There are many structural issues plaguing this industry:

  • Rationalisation of ATF: The high cost of ATF (45 to 55 per cent of an airline’s operating cost) is a formidable challenge for the financial health of airlines. Despite being an input fuel, ATF is subjected to sales tax as high as 28 to 34 per cent which renders it nearly 60 per cent costlier than its price in competing hubs such as Dubai, Singapore and Kuala Lumpur. To offset the high costs, the government has allowed direct import of ATF. This may not really work for want of ATF transportation network. What really needs to be done is that the government needs to notify ATF under the ‘declared goods’ category with a uniform application of sales tax of four per cent all over the country. This will result in significant benefit to the airlines and help expand the passenger base.
  • The 5/20 Rule: The mandatory and unilateral restriction on Indian carriers of having ‘five years of operational experience and a 20 aircraft fleet’ before being allowed to operate on international routes is discriminatory. This rule should be reconsidered, particularly in the absence of similar restriction in other countries. Else nothing prevents an Indian carrier to get registered abroad and start flying into India from day one.
  • Bilateral Rights: The government has taken a good reform measure by opening up bilateral rights to all the domestic carriers in India. Earlier an unwritten right of first refusal resided with Air India.

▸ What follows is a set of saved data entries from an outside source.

Within DFT (PBEsol), CsI6V (C2/m, no. 12) is found to have a formation energy per atom of -0.81 eV per atom. SeSiZr3 (Cmcm, no. 63) was studied in OFR2, where its formation energy per atom equals -0.91 eV per atom. Sb2Sc3Zr (P-4m2, no. 115) was studied in DFT-LDA, where its formation energy per atom equals -0.85 eV per atom. Within rev-vdW-DF2, CdLi2Se4Si (I-4, no. 82) is found to have a formation energy per atom of -0.81 eV per atom. RuRh2Pt (I-4m2) was studied in rev-vdW-DF2, where its formation energy per atom equals 0.01 eV per atom. Within PET-MAD-S 1.6 (machine-learned potential), MgCuZn2 (I4/mmm) is found to have a formation energy per atom of -0.08 eV per atom. InGa2AlSb4 (I-4) was studied in HSE06 hybrid DFT (remark: doubtful: it includes the strain energy of another functional's geometry), where its formation energy per atom equals -0.25 eV per atom. Sc3CoAl3Si2 (P-62m) was studied in r2SCAN meta-GGA, where its formation energy per atom equals -0.75 eV per atom. Within HSE06 hybrid DFT, As3GaIn3P (Cm, no. 8) is found to have a formation energy per atom of -0.36 eV per atom. Ru5Pt3 (P-6m2) was studied in HSE06 hybrid DFT (remark: doubtful: it includes the strain energy of another functional's geometry), where its formation energy per atom equals 0.02 eV per atom. Within WC, NbTa3W4 (Pmm2, no. 25) (remark: doubtful: it includes the strain energy of another functional's geometry) is found to have a formation energy per atom of 0.08 eV per atom. GeBiO2I (I4mm) was studied in MACE-MPA-0 (machine-learned potential), where its formation energy per atom equals -1.12 eV per atom. Within HSE06 hybrid DFT, AgBaSn (Imm2, no. 44) (remark: doubtful: it includes the strain energy of another functional's geometry) is found to have a formation energy per atom of -0.57 eV per atom. CdZn3SeTe2S (Pm) was studied in r2SCAN meta-GGA, where its formation energy per atom equals -0.68 eV per atom. Li2Mg2InGaO6 (C2) was studied in RPA@r2SCAN, where its formation energy per atom equals -2.40 eV per atom. AsS2Sb3Se4 (Cm, no. 8) was studied in r2SCAN+SOC (remark: doubtful: it includes the strain energy of another functional's geometry), where its formation energy per atom equals -0.21 eV per atom. Within MACE-MPA-0 (machine-learned potential), Pb5SSe2Te2 (I4mm) is found to have a formation energy per atom of -0.48 eV per atom. Within r2SCAN+D3(BJ), CaAgI2Br (C2) is found to have a formation energy per atom of -1.47 eV per atom. NiVP2 (P63/mmc) was studied in HSE06 hybrid DFT, where its formation energy per atom equals -0.72 eV per atom. Within r2SCAN+D3(BJ), BeCdHP (P3m1, no. 156) (remark: doubtful: it includes the strain energy of another functional's geometry) is found to have a formation energy per atom of 0.03 eV per atom. InO2Pd (P63/mmc, no. 194) was studied in SevenNet-l3i5 (machine-learned potential), where its formation energy per atom equals -1.01 eV per atom. Within vdW-DF2, BaMgSc (Imma, no. 74) is found to have a formation energy per atom of 0.07 eV per atom. Ag2SSe3SiSr (P1, no. 1) was studied in AM05, where its formation energy per atom equals -0.78 eV per atom. Al2As5Ga4Sb (P3m1, no. 156) was studied in r2SCAN meta-GGA, where its formation energy per atom equals -0.42 eV per atom.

DFT results

ordered Cd0.5Zn0.5O (space group No. 122); rev-vdW-DF2; calculated gap between filled and empty levels: 0.040 eV
Ni2AuSn2(11-20) slab (space group No. 156), 8.5 Å thick film; DFT (PBEsol); surface energy: 1.12 J/m2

Task: estimate the GFN1-xTB (tight binding) result for PbSi5C3Ge3 (space group #156).
Answer: DOS near EF (about ±0.4 eV) 0.111 states/eV per atom, Hill shear modulus 43.93 GPa, Hill Young's modulus EH 115.6 GPa, single-crystal elastic constant C11 166.7 GPa, single-crystal elastic constant C12 68.70 GPa and single-crystal elastic constant C13 63.37 GPa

This is a welcome step and all efforts should be made to ensure that Indian carriers utilise the full quota of seats available to them on international routes.
  • Regional Connectivity: Most of the current traffic is at Tier-I & Tier-II airports. The next wave of growth would come from Tier-III and Tier-IV locations. Airlines must be supported by way of fare subsidies at such airports till the time traffic reaches a reasonable level. Creating an Essential Air Services Fund (EASF) to support air access to Tier-III & IV locations is one such option. This could be on similar lines as the Airport Improvement Programme (AIP) in the US or the India Infrastructure Project Development Fund (IIPDF) that is used to support other infrastructure sectors in India. The fund would facilitate regional connectivity and enhance traffic flying into metro airports also.